The article also points to the involvement of Ihor Bakaj -- the former head of Naftogaz Ukraine, the Ukrainian state oil-and-gas joint-stock company -- who was forced to resign his position under accusations of mass corruption and theft from the company in 2001. Bakaj is believed to be involved in money-laundering schemes and is trying to form a joint venture between his old company, Naftogaz Ukraine, and a commercial entity called BARI on whose board he allegedly serves. According to the "Ukrayinska pravda" website on 3 February, the Ukrainian Prosecutor-General's Office announced that it was investigating Bakaj's activities and might formally charge him with massive fraud and theft of state property.

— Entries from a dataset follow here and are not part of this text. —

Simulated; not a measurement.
{"formula": "Ca7Pd2Au2", "space_group": "Imm2", "property": "Bader charges", "method": {"name": "r²SCAN, with Bader's analysis of the density", "program": "our DFT code", "known_error": "In our tests on over 100 crystals, our DFT code's and VASP's mean charges of an element differed by 0.01 e in the median, and by about 0.3 e at most, in perchlorates, where our DFT code's match a calculation with all the electrons."}, "notes": ["Sites are numbered by element in the order of the structure's list, and are given only where an element's atoms differ by 0.05 e or more.", "A Bader charge is not an oxidation state: in a salt it's usually smaller, and in an alloy it also counts how the atoms share the space.", "Our own script averages the atoms' charges, and gives any maximum of the density on a bond between two like atoms of a non-metal or metalloid to those atoms.", "Electrons between the atoms, as in an electride, count as an atom's unless the density has a maximum there.", "The values leave out spin–orbit coupling."], "structure": {"cell": {"a": 4.178, "b": 15.376, "c": 9.5}, "sites": [["Ca", "2a", 0, 0, 0], ["Ca", "4d", 0, 0.1157, 0.4067], ["Ca", "4d", 0, 0.3149, 0.617], ["Ca", "4d", 0, 0.3632, 0.2397], ["Pd", "4d", 0, 0.237, 0.9169], ["Au", "2a", 0, 0, 0.6709], ["Au", "2b", 0, 0.5, 0.7343]], "relaxed_in": "r²SCAN", "starting_structure": "a calculated one from the Alexandria database"}, "values": {"mean_charges_e": {"Ca": 1.28, "Pd": -2.42, "Au": -2.05}, "charges_of_unlike_sites_e": {"Ca1": 1.28, "Ca2": 1.31, "Ca3": 1.23, "Ca4": 1.3, "Au1": -1.93, "Au2": -2.18}, "mean_basin_volumes_Å3": {"Ca": 16.6, "Pd": 47.6, "Au": 46.8}}, "ground_state": {"method": "r²SCAN", "program": "our DFT code", "energy_above_hull_meV_per_atom": 19, "magnetic_order": "none"}, "run_times": {"this_property": ["Our DFT code, r²SCAN single point with Bader charges (11 atoms, 288 k-points): 67 s on 4 vCPUs (AMD EPYC)."]}}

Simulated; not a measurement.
{"formula": "Zr4Ir2N", "space_group": "Fd-3m", "property": "surface energy and work function", "of": {"face": "(1 0 0)", "termination": "half a plane of Zr, with Zr at 0.82 Å beneath it as cut"}, "method": {"name": "r²SCAN on a slab", "program": "dft", "known_error": "In our r²SCAN tests, work functions were 0.2 eV too low on average and up to 0.7 (37 faces of 16 crystals), and five elements' mean surface energies within 21% of measurement; compounds' are untested."}, "notes": ["The surface stress is rough: in our test on one face of a metal, it went from 0.8 to 1.9 N/m with the mesh and the thickness.", "The cut leaves half of one plane on each side, and a face that ends in a whole plane can have very different values.", "The cut breaks 31.1 Zr–Zr (3.23 to 3.32 Å), 20.7 Zr–Ir (2.75 to 3.22 Å), 5.2 Ir–Ir (3.19 Å) and 5.2 Zr–N (2.31 Å) bonds per nm², for the two new faces together.", "The slab is bare and stoichiometric. A learned potential (PET-OMat) chose its cut and starting positions, from which r²SCAN relaxed it. A reconstruction may have been missed, and no other thickness was tried.", "The values leave out spin–orbit coupling."], "values": {"surface_energy_J_per_m2": 2.17, "work_function_eV": 3.18, "tensile_surface_stress_averaged_over_directions_N_per_m": 2.4, "outer_atoms_move_out_from_slab_middle_A": {"Zr": -0.36}}, "structure": {"origin_choice": 2, "cell": {"a": 12.423}, "sites": [["Zr", "16c", 0, 0, 0], ["Zr", "48f", 0.4414, 0.125, 0.125], ["Ir", "32e", 0.2159, 0.2159, 0.2159], ["N", "16d", 0.5, 0.5, 0.5]], "relaxed_in": "r²SCAN", "starting_structure": "a calculated one from the Materials Project", "slab": {"atoms": 56, "thickness_A": 12.4, "surface_cell": {"a": 8.78, "b": 8.78, "gamma": 90.0}}}, "ground_state": {"method": "r²SCAN", "program": "dft", "energy_above_hull_meV_per_atom": 0, "magnetic_order": "none"}, "notes_on_the_results": {"notes": ["Another cut of this face gives 2.16 J/m², as the mean of its two sides."]}, "run_times": {"this_property": ["The learned potential PET-OMat, first guess at the structure, which DFT may not use (28 atoms): 14 s on 4 vCPUs (AMD EPYC).", "The learned potential PET-OMat, screening and relaxations of candidate slabs, 4 runs: from 80 s (at most 112 atoms, 1 face) to 2.8 min (at most 112 atoms, 6 faces) on 16 vCPUs, summing to 9.2 min.", "r²SCAN relaxation in a fixed cell, 2 runs (cell with vacuum, 7 steps): 73 s (56 atoms, 25 k-points) and 3.0 min (84 atoms, 15 k-points) on 16 vCPUs (AMD EPYC).", "r²SCAN relaxation in a fixed cell (56 atoms, 25 k-points, cell with vacuum, 8 steps): 9 s on one H100 GPU.", "r²SCAN single point, 4 runs: from 3.1 min (28 atoms, 539 k-points) to 5.0 min (28 atoms, 525 k-points) on 4 vCPUs, summing to 15 min.", "r²SCAN single point, 2 runs (cell with vacuum): 2.7 min (84 atoms, 35 k-points) and 2.8 min (56 atoms, 49 k-points) on 16 vCPUs (AMD EPYC).", "r²SCAN relaxation in a fixed cell (56 atoms, 25 k-points, cell with vacuum, 7 steps): 2.1 min on 16 vCPUs (AMD EPYC).", "r²SCAN relaxation in a fixed cell (56 atoms, 25 k-points, cell with vacuum, 9 steps): 7 s on one H100 GPU.", "r²SCAN single point, 2 runs (56 atoms, 49 k-points, cell with vacuum): 66 to 91 s each on 16 vCPUs (AMD EPYC).", "Together these used 7.3 vCPU-hours and 17 s of an H100.", "These runs were for 5 cuts of its faces together."]}}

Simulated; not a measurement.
{"formula": "CuAu2F6", "space_group": "C2/c", "property": "effective masses", "method": {"name": "r²SCAN without spin–orbit coupling or phonons, as the bare bands' conductivity masses, averaged over each edge's carriers at 300 K", "program": "The DFT code and BoltzTraP2 26.3.1"}, "notes": ["A carrier's mass is the harmonic mean over directions.", "The distance to the next band is the least at one k-point, among the states within 0.1 eV of the edge.", "Spin–orbit coupling on its heavy atoms can change the masses markedly.", "The moments are held in their order, which a real crystal may have lost at 300 K. Another order, even of nearly the same energy, can halve or double a heavy mass.", "Coordinates of k are in the reciprocal axes of the conventional cell.", "The remaining notes are on the crystal's structure and ground state.", "r²SCAN can choose the wrong magnetic order, or give one to a crystal that really has none."], "caution": "Some of these results are doubtful; see the notes after them.", "values": {"electron_mass_mₑ": 5.4, "electron_masses_by_direction_mₑ": {"at 8° from a": 2.3, "along b": 17, "at 8° from the normal to the ab plane": 18}, "electron_density_of_states_mass_mₑ": 10, "effective_density_of_conduction_states_at_300_K_per_cm3": 8e+20, "conduction_bottom_at": "near k = (0.39, 0, 0.15)", "distance_to_the_next_conduction_band_of_its_spin_eV": 0.14, "hole_mass_mₑ": 10, "hole_masses_by_direction_mₑ": {"at 13° from [10−1]": 6.1, "at 20° from [101]": 14, "along b": 16}, "hole_density_of_states_mass_mₑ": 13, "effective_density_of_valence_states_at_300_K_per_cm3": 1.1e+21, "valence_top_at": "zone-boundary point k = (0.5, 0.5, −0.5)", "distance_to_the_next_valence_band_of_its_spin_eV": 0.04}, "structure": {"cell": {"a": 9.628, "b": 10.888, "c": 5.513, "beta": 114.1}, "sites": [["Cu", "4e", 0, 0.071, 0.25], ["Au", "8f", 0.1371, 0.3906, 0.2782], ["F", "8f", 0.1144, 0.0705, 0.6222], ["F", "8f", 0.1356, 0.2118, 0.2289], ["F", "8f", 0.1469, 0.4335, 0.8212]], "relaxed_in": "r²SCAN", "starting_structure": "a calculated one from the Alexandria database"}, "ground_state": {"method": "r²SCAN", "program": "dft", "energy_above_hull_meV_per_atom": 76, "magnetic_order": "antiferromagnetic"}, "notes_on_the_results": {"notes": ["HSE06 puts the conduction bottom at Γ, so the electrons' masses may differ from these.", "HSE06 puts the valence top at zone-boundary point k = (1, 0, −0.5), so the holes' masses may differ from these.", "The gap of these bands, 1.02 eV, is well under HSE06's, 2.44, but HSE06 can overstate the gaps of such compounds, so either may be the nearer.", "The remaining notes are on the crystal's structure and ground state.", "Without a U, the gap in r²SCAN of a compound with moments on an open d shell can be several times too narrow."], "on_the_method": {"known_error": "We have no test on magnets or on bands as narrow as its electrons' and holes', whose masses depend strongly on the functional, and whose real carriers often hop as small polarons."}}, "run_times": {"this_property": ["r²SCAN single point with band energies, 6 runs (18 atoms, 168 k-points, spin-polarised): from 29 s (bands at 1 k-point) to 1.8 min (bands at 320 k-points) on 16 vCPUs, summing to 8.0 min.", "BoltzTraP2, band interpolation and Boltzmann transport (18 atoms, 16 bands, 579 irreducible k-points): 10 s on 4 vCPUs (AMD EPYC).", "Together these used 2.1 vCPU-hours."]}}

On 3 February, Interfax reported that the World Bank has warned Ukraine to take measures to ensure greater accountability and transparency in the workings of Naftogaz Ukraine.

According to "Jane's," the Eural-Gazprom contract might be a vehicle to launder money for Gazprom. The group writes: "Such is the potential scale of this money laundering, that JID believes the issue to represent a serious security threat to Western Europe and North America. Over the last decade, Gazprom officials are alleged to have transferred assets worth billions of dollars to their relatives in deals involving transactions conducted at below-market prices."


In a series of articles published in 2003, RFE/RL Organized Crime and Terrorism Watch stated that the Hungarian company Eural trans Gas was controlled by Semen Mogilevich and his organized-crime group. One of these articles, entitled "Naftogaz Ukrainy - A Study in State-Sponsored Corruption," stated that Russian Interior Ministry General A.P. Mordovetz had sent a letter to the head of Russian Interpol descibing contacts between Eural Trans Gas managing director Andras Knopp and Mogilevich. Organized Crime and Terrorism Watch has since received a copy of a sworn declaration from General Mordovetz affirming that he never wrote any such letter. Based on this declaration, Organized Crime and Terrorism Watch has concluded that the letter in question cannot be relied upon as genuine. Moreover Organized Crime and Terrorism Watch has no evidence that demonstrates that Eural Trans Gas is, was, or has ever been controlled by Mogilevich. We regret the error.